2. Less transparency equals less control

When data from corporate cards, expense reports, travel systems, HR and supplier invoices come from different sources, they are not part of a consolidated system that records or triggers T&E costs.

And without a consolidated system, companies cannot fully comprehend spend because they lack the ability to:

  • Access real-time reports and dashboards on mobile devices
  • Quickly and easily modify these reports
  • Import T&E-related data from other sources and vendors
  • Resolve merchants and vendors to a unique entry (normalization)
  • Distribute reports automatically to those responsible for managing each budget

Real-time consolidated data, combined with accessible, identifiable insights, allows companies to pinpoint cost-cutting opportunities related to specific vendors, suppliers, internal departments and travel bookings.  

3. Manual processes do not contribute to policy compliance

Spreadsheets and most custom expense systems put the onus on those who work in finance, HR and travel to enforce policy compliance. Because there’s not a system in place to prevent users from performing out-of-compliance activities (or an automatic process that triggers when exceptions are requested), almost all policy enforcement is done on a reactive basis, after it’s too late.
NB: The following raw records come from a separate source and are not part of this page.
Crystal, Space group, Case, Method, Result
ZrTiC, Imma, -, r²SCAN, formation energy -0.71 eV per atom
AgCuZnSiTe4, I-4, -, "MPB, on r2SCAN with the gap of HSE06", minimum pitch between two waveguides at 1550 nm 1145 nm
SrSn2O5, Pbam, -, Boltzmann equation in the hybrid HSE06, off-diagonal fraction κOD/κL at 300 K from phonon Boltzmann transport at the HSE06 level 8.47 %; HSE06 Boltzmann-transport lattice thermal conductivity anisotropy (highest/lowest direction) at 300 K 1.87; lowest directional lattice thermal conductivity at 300 K from the Boltzmann transport equation with HSE06 3.57 W/mK; HSE06-BTE average phonon linewidth normalized by frequency at 300 K 1.67 %; Tr(κph)/3 at 300 K at the HSE06 level 5.38 W/mK
MgHgSeS, P3m1, "temperature: 900, bands: hse06, carriers: electrons, doping: 19", "AMSET without the carriers' screening of phonons (r2SCAN's bands fitted to HSE06's, with spin-orbit coupling)", electron mobility at 900 K (AMSET) 47 cm²/Vs; electron mobility μe at 900 K along the second-highest-mobility axis (AMSET) 50 cm²/Vs; Fröhlich scattering fraction for electrons in the impurity-free crystal at 900 K 96 %; inverse electron lifetime due to polar phonons in the impurity-free crystal at 900 K 206.9 per ps; electron mobility at n = 10¹⁹ cm⁻³ and 900 K (AMSET) 42 cm²/Vs; electrical conductivity at an electron concentration of 10¹⁹ cm⁻³ and 900 K (AMSET) 67 S/cm
ordered In0.25Al0.75P, P-43m, -, r2SCAN+rVV10, K0 86 GPa
MnCoB3, Cmcm, -, r²SCAN, mass density 6.30 g cm⁻³; E_hull (compound itself excluded from the hull) 26 meV atom⁻¹; cohesive energy of the solid 5.57 eV per atom; DOS(EF) 0.30 per eV per atom
LiAcBi, P-6m2, -, r2SCAN+rVV10, intraband plasma frequency for a-axis polarisation 1.67 eV; plasma energy along the b direction 1.67 eV; plasma energy along the c direction 1.92 eV; largest principal plasma frequency 1.92 eV
Heusler Co2FeGa, -, (111)-oriented surface, r²SCAN, γ_surf 2.56 J/m²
SnGeTe3 (Ima2, #46), (0 1 0)-oriented surface, 12.6 Å film; DFT-LDA (remark: doubtful); DOS near EF (about ±0.2 eV): 0.340 states/eV per atom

Simulation summary

Compound	Symmetry	Method	Result
Co6IrRuNb4	P2/m	r2SCAN	crystal density 10.65 g cm⁻³; average nearest-neighbor distance 2.525 Å; mean interatomic distance between iridium and its 6 nearest neighbouring atoms 2.453 Å; mean interatomic distance between ruthenium and its 6 nearest neighbouring atoms 2.435 Å
ordered Cd0.8Mg0.2S0.6Se0.4	Cm	HSE06	crystal density 4.595 g cm⁻³; average nearest-neighbor distance 2.533 Å; unit-cell parameter a 13.94 Å; b-axis length 4.209 Å; length of lattice vector c 10.30 Å; β (conventional cell) 119.5 degrees
In2CuAgTe4	I-42m	r2SCAN	crystal density 5.896 g cm⁻³; average nearest-neighbor distance 2.667 Å; unit-cell parameter a 6.368 Å; length of lattice vector c 12.66 Å; mean interatomic distance between tellurium and its 4 nearest neighbouring atoms 2.756 Å
AlRuIr3Ta3	I4/mmm	r2SCAN	crystal density 16.95 g cm⁻³; average nearest-neighbor distance 2.697 Å; unit-cell parameter a 4.139 Å; length of lattice vector c 28.55 Å; mean interatomic distance between ruthenium and its 13 nearest neighbouring atoms 2.778 Å; mean interatomic distance between iridium and its 13 nearest neighbouring atoms 2.868 Å
TaTiNbMo5	Fmm2	r2SCAN	crystal density 10.31 g cm⁻³; average nearest-neighbor distance 2.741 Å; mean interatomic distance between niobium and its 8 nearest neighbouring atoms 2.766 Å; mean interatomic distance between titanium and its 8 nearest neighbouring atoms 2.766 Å
CuSc5Se6S2	R3m	HSE06	crystal density 4.156 g cm⁻³; average nearest-neighbor distance 2.509 Å; unit-cell parameter a 7.747 Å; length of lattice vector c 19.05 Å; mean interatomic distance between sulfur and its 4 nearest neighbouring atoms 2.556 Å; mean interatomic distance between selenium and its 4 nearest neighbouring atoms 2.661 Å
Co2Mo4Nb5Ti	I4mm	r2SCAN	crystal density 8.923 g cm⁻³; average nearest-neighbor distance 2.716 Å; unit-cell parameter a 4.494 Å; length of lattice vector c 18.69 Å; mean interatomic distance between titanium and its 8 nearest neighbouring atoms 2.711 Å; mean interatomic distance between niobium and its 8 nearest neighbouring atoms 2.739 Å
ordered Al0.5Ga1.5SSe2	P1	r2SCAN	crystal density 4.213 g cm⁻³; average nearest-neighbor distance 2.295 Å; unit-cell parameter a 6.623 Å; b-axis length 6.624 Å; length of lattice vector c 6.753 Å; mean interatomic distance between gallium and its 4 nearest neighbouring atoms 2.391 Å
Pd2GdSiGe	Cmcm	PBEsol	crystal density 8.999 g cm⁻³; average nearest-neighbor distance 2.541 Å; unit-cell parameter a 5.890 Å; b-axis length 10.01 Å; length of lattice vector c 5.895 Å; mean interatomic distance between silicon and its 5 nearest neighbouring atoms 2.403 Å
ordered ZnSe0.25S0.25Te0.5	I-4	PBEsol	crystal density 5.401 g cm⁻³; average nearest-neighbor distance 2.427 Å; unit-cell parameter a 5.785 Å; length of lattice vector c 11.53 Å; mean interatomic distance between selenium and its 4 nearest neighbouring atoms 2.453 Å; mean interatomic distance between sulfur and its 4 nearest neighbouring atoms 2.346 Å
Cu3TiTa3	P-6m2	r2SCAN	crystal density 12.34 g cm⁻³; average nearest-neighbor distance 2.554 Å; unit-cell parameter a 4.903 Å; length of lattice vector c 5.051 Å; mean interatomic distance between tantalum and its 14 nearest neighbouring atoms 2.897 Å; mean interatomic distance between titanium and its 14 nearest neighbouring atoms 2.949 Å
SnZn4Cu5	P4/mmm	r2SCAN	crystal density 8.536 g cm⁻³; average nearest-neighbor distance 2.567 Å; mean interatomic distance between tin and its 14 nearest neighbouring atoms 2.984 Å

When (cyclopentadienyl)tris(dimethylamido)hafnium adsorbed on a full inhibitor layer of 1,2,4-triazole (bound by triazole + OH* → C2H2N3* + H2O; 3.4 per nm²), less one molecule per cell, on amorphous SiO2 with 4.1 OH per nm² (1.45 nm² cell) is calculated with ωB97M-V//r2SCAN+rVV10 (remark: not checked against measurements; one patch of a glass that a learned potential made; the slab has a lower form), the molecular E_ads, negative for exothermic adsorption is -1.04 eV.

K5PS4Cl2 in Amm2 by PET-MAD-S 1.6 (machine-learned potential) => shear modulus (VRH average) 6.44 GPa, modulus of elasticity (Hill average) 17.01 GPa, VRH Poisson's ratio 0.321, polycrystalline longitudinal elastic wave velocity v$_l$ 3.555 km/s, transverse elastic wave velocity in the polycrystal 1.826 km/s, θ$_D$^el 194.9 K
orthorhombic AlAsInSb in Pmm2, orthorhombic by LDA (remark: doubtful: the gap is so narrow that the bands may be crossed or inverted) => calculated direct gap E$_g$,dir 0.085 eV
rhombohedral ordered Mg$_{0.6}$Zn$_{0.4}$O in R$\bar{3}$m, rhombohedral, ε_[0001] = +3%, uniaxial by SevenNet-l3i5 (machine-learned potential) => V/N 10.0 A^3/atom
zinc-blende SiGe in F-43m, -1.6% biaxial strain in the (110) plane by Tersoff (force field) => min. optical phonon freq. at Γ (imag. as negative) 451.6 cm-1
zinc-blende indium mononitride, (111) in-plane biaxial strain of +3%, no out-of-plane cell relaxation by PBE => strain energy per atom 23.82 meV/atom, mean biaxial stress (tension positive) 7.812 GPa
monoclinic dilithium cuprate (Li$_2$CuO$_2$) in C2/c, monoclinic, ε_[100] = -1.5%, uniaxial by PBEsol => N(E) within ~0.2 eV of E$_F$ 0.684 states/eV per atom, strain energy per atom 0.821 meV/atom, σ$_{uniaxial}$ (tensile > 0) -1.717 GPa
α-tungstic oxide in P4/nmm, tetragonal by PBE (remark: without LO-TO splitting) => highest Γ-point phonon frequency 1011 cm-1
Ag in Fm-3m, at 6 GPa by EAM (force field) => V/N 16.3 A^3/atom [expt.: Ag (Fm-3m) at ambient pressure: volume 17.06 Å³/atom (diffraction)]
Computed values

Calculations on Na4TiSe4 [Pnma] (gap: HSE06, wavelength: 589, thickness: 500) with an independent-particle absorption spectrum with spin-orbit coupling (r²SCAN, with HSE06's shift) yield a calculated height of the onset of absorption above the band gap with spin-orbit coupling of 0.01 eV, a refractive index at 589 nm with spin-orbit coupling of 2.35 and a birefringence at 589 nm with spin-orbit coupling of 0.055.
rock-salt YBi in Fm-3m, neutral Bi vacancy, 32-atom cell | DFT (PBEsol) | average outward displacement of the defect's nearest neighbors: 0.014 Å | largest host-atom relaxation distance: 0.018 Å
ordered Ga0.375Al0.625As in P3m1, Sn_Ga (site 2 of 3), sublattice concentration 1/9 | MS2 | calculated E_gap (HOMO-LUMO): 0.000 eV
LiBSe2 in P3m1, (11-20) facet, t_film = 3.5 Å | DFT-LDA | mean nearest-neighbour distance: 2.043 Å | geometric slab thickness excluding atomic radii: 2.539 Å | shortest nearest-neighbor distance: 1.893 Å
ordered SnS0.5Se1.5 in Cm, 2D slab, 1L | PBEsol+D3 (remark: doubtful) | average electron effective mass: 0.32 m_e
GeNiSi in F-43m | DFT (PBEsol) | calculated band-gap energy: 0.00 eV
Sn3GeHf2N8 in Pm | DFT (PBEsol) (remark: doubtful) | mh* (harmonic average over directions): 1.379 m_e
titanium oxide (TiO2) in Pnma, (001) facet, t_film = 18.1 Å | rSCAN | VBM depth below vacuum: 6.98 eV; vs expt.: TiO2 (P42/mnm): ionisation energy 7.36 eV (single crystal, (001) face, photoelectron spectroscopy)
ordered PbS0.8Se0.2 in R-3m, (11-20) facet, t_film = 4.2 Å | PET-OMat-S (machine-learned potential) | surface energy per unit area: 0.18 J m-2
Zr3Se4Te2 in P3m1, F_i[0], 36-atom simulation cell, with respect to the elemental phases | r2SCAN meta-GGA (remark: doubtful: it includes the strain energy of another functional's geometry) | defect formation energy: -2.35 eV
titanium niobium vanadium silicide (Ti2NbVSi8) in Pmm2, Ge_Si (site 1 of 8), with 6.25% germanium | DFT (PBE) | mean density of states in a window of roughly ±0.4 eV centred on EF: 0.453 states/eV per atom
intermetallic MnFeNi in P3m1, Va_Ni[0], supercell of 27 atoms | DFT (PBEsol) (remark: doubtful) | average outward displacement of the defect's nearest neighbors: -0.024 Å | largest host-atom relaxation distance: 0.032 Å
rhodium germanide (RhGe), thin film exposing the (100) face, thickness of about 9 Å, with substitution of the outermost Ge by Si | DFT (PBEsol) | mean density of states in a window of roughly ±0.2 eV centred on EF: 0.614 states/eV per atom
intermetallic RhCo in R-3m, (11-20) facet, t_film = 7.9 Å | DFT (PBE) | surface energy per unit area: 2.20 J m-2
ordered Ge2.5Si0.5N4 in Pm, Cu_i[0], supercell of 28 atoms | MS2 | calculated largest energy gap near the Fermi level: 1.731 eV | calculated E_gap (HOMO-LUMO): 0.000 eV
PbSb2Te4, 2D slab | r2SCAN meta-GGA | mh* (harmonic average over directions): 0.279 m_e
Pb3Sn2S2Se3 in R-3m, (11-20) surface, 8.6 Å film | HSEsol | calculated band-gap energy: 1.55 eV
CdZnSeTe in R3m, (11-20) facet, t_film = 8.8 Å | PBE+D3 | VBM depth below vacuum: 5.35 eV
ordered GaP0.6As0.4 in R3m, (11-20) facet, t_film = 5.9 Å | DFT (PBE) | calculated minimum direct energy gap: 0.657 eV; vs expt.: GaP0.6As0.4 (alloy, F-43m): smallest direct gap 2.16 eV (polycrystal, 1e+17 carriers per cm³, 300 K, electroreflectance)
CaFCl in P6_3/mmc, (11-20) facet, t_film = 3.9 Å | HSE06@PBE | calculated minimum direct energy gap: 7.424 eV
CrNbC2 in R-3m, neutral O interstitial, 28-atom cell, from the pure elements | r2SCAN+rVV10 (remark: doubtful: it includes the strain energy of another functional's geometry) | defect formation energy: 3.34 eV
silver copper indium sulfide (AgCuIn2S4) in I-4, Va_In[0] (site 1 of 2), supercell of 32 atoms | PBE+D3(BJ) | calculated largest energy gap near the Fermi level: 0.324 eV | calculated E_gap (HOMO-LUMO): 0.000 eV
ferroelectric LiTaO3 in R3c, (11-20) surface, 5.1 Å film | DFT (PBEsol) | surface energy per unit area: 1.13 J m-2
intermetallic NiCuAl2 in P4/mmm | DFT-LDA | mean density of states in a window of roughly ±0.2 eV centred on EF: 0.228 states/eV per atom
Tl2Ga2Se3Te in P3m1, Mg_Tl (next to 3 Te and 1 Tl), with 12.5% magnesium | PBE+D4 (remark: doubtful) | total spin moment per cell: 0.465 Bohr magnetons | maximum spin magnetic moment on a single atom: 0.064 Bohr magnetons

An expense management system that enforces policy via automation not only prevents out-of-policy spend, but it also:  


  • Frees up time and increases satisfaction for those who police spend
  • Quickly identifies out-of-program spend that was not budgeted
  • Identifies preferred vendor opportunities that can cut costs through negotiated pricing. These preferred vendors can be set as the default vendor in the system
  • For companies that travel internationally, tax and visa issues are made known upfront. Traveling employees can be tracked and assisted from a single dashboard
  • Most companies don’t know if their T&E spend is fitting for their industry or company size. Benchmarking insights helps companies understand the competitive effectiveness of their spend.

Manual processes are not conducive to mobile efficiency. With cloud-based solutions, the entire company has access to the expense management system at all times. Alerts, workflow efficiencies and real-time insights keep T&E spend management running smoothly with up-to-date data.